### EXERCISE GOAL:
Repeat all of the records verbatim.

### DATA FOR REVIEW:

First-principles data

| Compound | Symmetry | Case | Method | Result |
|---|---|---|---|---|
| LaPtO3 | Pbcm | absolute temperature 600 K | r²SCAN | a-axis lattice thermal conductivity 1.8 W/mK; lattice thermal conductivity along the b axis 2.1 W/mK; lattice thermal conductivity along the c axis 3.6 W/mK |
| MgNi3F8 | R-3m | absolute temperature 300 K | r²SCAN+U+rVV10 | lattice contribution to the thermal conductivity 13 W/mK; kL (no isotope scattering) 14 W/mK; lattice thermal conductivity including grain-boundary scattering (100 nm grains) 9.9 W/mK; thermal diffusivity of the lattice 4.4 mm²/s; CV 3.06 MJ/(m³ K); anharmonic linewidth/frequency (heat-capacity-weighted, %) 1.4 |
| NiPS3 | R-3 | absolute temperature 600 K | r²SCAN+rVV10 | lattice contribution to the thermal conductivity 4.2 W/mK; kL (no isotope scattering) 4.3 W/mK; lattice thermal conductivity including grain-boundary scattering (100 nm grains) 3.2 W/mK; thermal diffusivity of the lattice 2.0 mm²/s; CV 2.14 MJ/(m³ K); anharmonic linewidth/frequency (heat-capacity-weighted, %) 2.7 |
| MgIn2GeN4 | I-42m | at 300 K | r²SCAN | lattice contribution to the thermal conductivity 62 W/mK; kL (no isotope scattering) 65 W/mK; lattice thermal conductivity including grain-boundary scattering (100 nm grains) 19 W/mK; thermal diffusivity of the lattice 28 mm²/s; CV 2.24 MJ/(m³ K); anharmonic linewidth/frequency (heat-capacity-weighted, %) 0.39 |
Calculated properties

With r2SCAN+rVV10, we obtain for RbTeS₃ in P1̄ a volume of 29.2 Å³/atom.
Calculations on Ni₈Si₂As in C2/m with r2SCAN yield an As 4p orbital occupancy per atom of 3.8 and a DOS-weighted average of E − E_F over occupied As 4p states of -5.47 eV.
With r2SCAN, we obtain for LiPt in P6̄m2 an imaginary dielectric function ε_2 (interband only) at 3 eV of 4.5 and an imaginary dielectric function ε_2 (interband only) at 5 eV of 6.3.
Calculations on La₃ZnN in P4/mbm with r2SCAN+rVV10 yield a magnitude of the N quadrupole coupling constant of 0.165 MHz and a max. NQR freq. (N) of 0.124 MHz.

DFT results

trigonal RbLaCu₂P₂ (P3̄m1, No. 164)
functional: r2SCAN
calculated band gap: 0.00 eV

MnCo3C (Pm-3m)
functional: r2SCAN
calculated band gap: 0.00 eV

tetragonal Sr₄BiSbO (I4mm, No. 107)
functional: GW (G₀W₀@r2SCAN)
calculated band gap: 2.01 eV

orthorhombic CsNaPtBi₂ (Cmcm, No. 63)
functional: HSE06
calculated band gap: 0.71 eV

Zr3Pt3As4 (I-43d)
functional: HSE06
calculated band gap: 1.59 eV

NH4CdCl3-type RbPbI₃
functional: HSE06
calculated band gap: 3.13 eV

Hg2IBr (I4mm)
functional: r2SCAN+rVV10
calculated band gap: 1.87 eV

monoclinic Lu(OH)Se (P2₁/m, No. 11)
functional: HSE06
calculated band gap: 3.15 eV

Ag8TeSe6 (Pmn21)
functional: r2SCAN
calculated band gap: 0.07 eV

CsBe2AcF8 (R-3)
functional: HSE06
calculated band gap: 8.62 eV

rhombohedral Ba₃Pd₈Au (R3m, No. 160)
functional: r2SCAN
calculated band gap: 0.00 eV

BaHfN2 (I-42d)
functional: HSE06
calculated band gap: 3.11 eV
experiment: BaHfN2 (P4/nmm): band gap 2.17 eV (polycrystal, optical absorption edge)

KNaYCl5 (C2/c)
functional: HSE06
calculated band gap: 6.23 eV

CdP2 (P21/c)
functional: HSE06
calculated band gap: 1.18 eV
experiment: CdP2 (phase not stated): band gap 1.93 eV (approximate)

tetragonal Sc₄Co₃Ni (P4/mmm, No. 123)
functional: r2SCAN
calculated band gap: 0.00 eV

Cs5Au4Br (Immm)
functional: HSE06
calculated band gap: 2.81 eV

Ca2Si8PoO20 (I422)
functional: r2SCAN
calculated band gap: 5.24 eV

tetragonal AgIn₂SbTe₂ (I4̄m2, No. 119)
functional: HSE06
calculated band gap: 0.50 eV

orthorhombic La₂OTe₂ (Ibam, No. 72)
functional: HSE06
calculated band gap: 0.82 eV

tetragonal Ba₄InTe₅ (I4, No. 79)
functional: HSE06
calculated band gap: 0.46 eV

trigonal BaCaCu₂P₂ (P3̄m1, No. 164)
functional: HSE06
calculated band gap: 0.00 eV

orthorhombic Na₂Ra₄W₂O₁₁ (Amm2, No. 38)
functional: r2SCAN
calculated band gap: 3.77 eV

rhombohedral HgMnF₂ (R3̄m, No. 166)
functional: r2SCAN+U+rVV10
calculated band gap: 0.00 eV

C24H12I4N2 (P-1)
functional: HSE06
calculated band gap: 2.06 eV

rhombohedral Ni₃Pt₂ (R3̄m, No. 166)
functional: r2SCAN
calculated band gap: 0.00 eV

tetragonal GdRuAsO (P4/nmm, No. 129)
functional: HSE06
calculated band gap: 0.00 eV

LaRuPO (P4/nmm)
functional: HSE06
calculated band gap: 0.00 eV
experiment: band gap 0 eV (ZrCuSiAs type, a metal, no gap)

triclinic Li₂C₂N₈·2H₂O (P1̄, No. 2)
functional: HSE06
calculated band gap: 5.55 eV

trigonal SrIrSiO₆ (P312, No. 149)
functional: HSE06
calculated band gap: 1.67 eV

monoclinic K₂LaHoS₄ (P2/m, No. 10)
functional: HSE06
remark: 4f levels left out
calculated band gap: 3.29 eV

trigonal RbAuGa₂Br₈ (P3̄, No. 147)
functional: HSE06
calculated band gap: 2.65 eV

orthorhombic MgInGa₂ (Cmcm, No. 63)
functional: r2SCAN
calculated band gap: 0.00 eV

### EXPECTED ANSWER:
First-principles data

| Compound | Symmetry | Case | Method | Result |
|---|---|---|---|---|
| LaPtO3 | Pbcm | absolute temperature 600 K | r²SCAN | a-axis lattice thermal conductivity 1.8 W/mK; lattice thermal conductivity along the b axis 2.1 W/mK; lattice thermal conductivity along the c axis 3.6 W/mK |
| MgNi3F8 | R-3m | absolute temperature 300 K | r²SCAN+U+rVV10 | lattice contribution to the thermal conductivity 13 W/mK; kL (no isotope scattering) 14 W/mK; lattice thermal conductivity including grain-boundary scattering (100 nm grains) 9.9 W/mK; thermal diffusivity of the lattice 4.4 mm²/s; CV 3.06 MJ/(m³ K); anharmonic linewidth/frequency (heat-capacity-weighted, %) 1.4 |
| NiPS3 | R-3 | absolute temperature 600 K | r²SCAN+rVV10 | lattice contribution to the thermal conductivity 4.2 W/mK; kL (no isotope scattering) 4.3 W/mK; lattice thermal conductivity including grain-boundary scattering (100 nm grains) 3.2 W/mK; thermal diffusivity of the lattice 2.0 mm²/s; CV 2.14 MJ/(m³ K); anharmonic linewidth/frequency (heat-capacity-weighted, %) 2.7 |
| MgIn2GeN4 | I-42m | at 300 K | r²SCAN | lattice contribution to the thermal conductivity 62 W/mK; kL (no isotope scattering) 65 W/mK; lattice thermal conductivity including grain-boundary scattering (100 nm grains) 19 W/mK; thermal diffusivity of the lattice 28 mm²/s; CV 2.24 MJ/(m³ K); anharmonic linewidth/frequency (heat-capacity-weighted, %) 0.39 |
Calculated properties

With r2SCAN+rVV10, we obtain for RbTeS₃ in P1̄ a volume of 29.2 Å³/atom.
Calculations on Ni₈Si₂As in C2/m with r2SCAN yield an As 4p orbital occupancy per atom of 3.8 and a DOS-weighted average of E − E_F over occupied As 4p states of -5.47 eV.
With r2SCAN, we obtain for LiPt in P6̄m2 an imaginary dielectric function ε_2 (interband only) at 3 eV of 4.5 and an imaginary dielectric function ε_2 (interband only) at 5 eV of 6.3.
Calculations on La₃ZnN in P4/mbm with r2SCAN+rVV10 yield a magnitude of the N quadrupole coupling constant of 0.165 MHz and a max. NQR freq. (N) of 0.124 MHz.

DFT results

trigonal RbLaCu₂P₂ (P3̄m1, No. 164)
functional: r2SCAN
calculated band gap: 0.00 eV

MnCo3C (Pm-3m)
functional: r2SCAN
calculated band gap: 0.00 eV

tetragonal Sr₄BiSbO (I4mm, No. 107)
functional: GW (G₀W₀@r2SCAN)
calculated band gap: 2.01 eV

orthorhombic CsNaPtBi₂ (Cmcm, No. 63)
functional: HSE06
calculated band gap: 0.71 eV

Zr3Pt3As4 (I-43d)
functional: HSE06
calculated band gap: 1.59 eV

NH4CdCl3-type RbPbI₃
functional: HSE06
calculated band gap: 3.13 eV

Hg2IBr (I4mm)
functional: r2SCAN+rVV10
calculated band gap: 1.87 eV

monoclinic Lu(OH)Se (P2₁/m, No. 11)
functional: HSE06
calculated band gap: 3.15 eV

Ag8TeSe6 (Pmn21)
functional: r2SCAN
calculated band gap: 0.07 eV

CsBe2AcF8 (R-3)
functional: HSE06
calculated band gap: 8.62 eV

rhombohedral Ba₃Pd₈Au (R3m, No. 160)
functional: r2SCAN
calculated band gap: 0.00 eV

BaHfN2 (I-42d)
functional: HSE06
calculated band gap: 3.11 eV
experiment: BaHfN2 (P4/nmm): band gap 2.17 eV (polycrystal, optical absorption edge)

KNaYCl5 (C2/c)
functional: HSE06
calculated band gap: 6.23 eV

CdP2 (P21/c)
functional: HSE06
calculated band gap: 1.18 eV
experiment: CdP2 (phase not stated): band gap 1.93 eV (approximate)

tetragonal Sc₄Co₃Ni (P4/mmm, No. 123)
functional: r2SCAN
calculated band gap: 0.00 eV

Cs5Au4Br (Immm)
functional: HSE06
calculated band gap: 2.81 eV

Ca2Si8PoO20 (I422)
functional: r2SCAN
calculated band gap: 5.24 eV

tetragonal AgIn₂SbTe₂ (I4̄m2, No. 119)
functional: HSE06
calculated band gap: 0.50 eV

orthorhombic La₂OTe₂ (Ibam, No. 72)
functional: HSE06
calculated band gap: 0.82 eV

tetragonal Ba₄InTe₅ (I4, No. 79)
functional: HSE06
calculated band gap: 0.46 eV

trigonal BaCaCu₂P₂ (P3̄m1, No. 164)
functional: HSE06
calculated band gap: 0.00 eV

orthorhombic Na₂Ra₄W₂O₁₁ (Amm2, No. 38)
functional: r2SCAN
calculated band gap: 3.77 eV

rhombohedral HgMnF₂ (R3̄m, No. 166)
functional: r2SCAN+U+rVV10
calculated band gap: 0.00 eV

C24H12I4N2 (P-1)
functional: HSE06
calculated band gap: 2.06 eV

rhombohedral Ni₃Pt₂ (R3̄m, No. 166)
functional: r2SCAN
calculated band gap: 0.00 eV

tetragonal GdRuAsO (P4/nmm, No. 129)
functional: HSE06
calculated band gap: 0.00 eV

LaRuPO (P4/nmm)
functional: HSE06
calculated band gap: 0.00 eV
experiment: band gap 0 eV (ZrCuSiAs type, a metal, no gap)

triclinic Li₂C₂N₈·2H₂O (P1̄, No. 2)
functional: HSE06
calculated band gap: 5.55 eV

trigonal SrIrSiO₆ (P312, No. 149)
functional: HSE06
calculated band gap: 1.67 eV

monoclinic K₂LaHoS₄ (P2/m, No. 10)
functional: HSE06
remark: 4f levels left out
calculated band gap: 3.29 eV

trigonal RbAuGa₂Br₈ (P3̄, No. 147)
functional: HSE06
calculated band gap: 2.65 eV

orthorhombic MgInGa₂ (Cmcm, No. 63)
functional: r2SCAN
calculated band gap: 0.00 eV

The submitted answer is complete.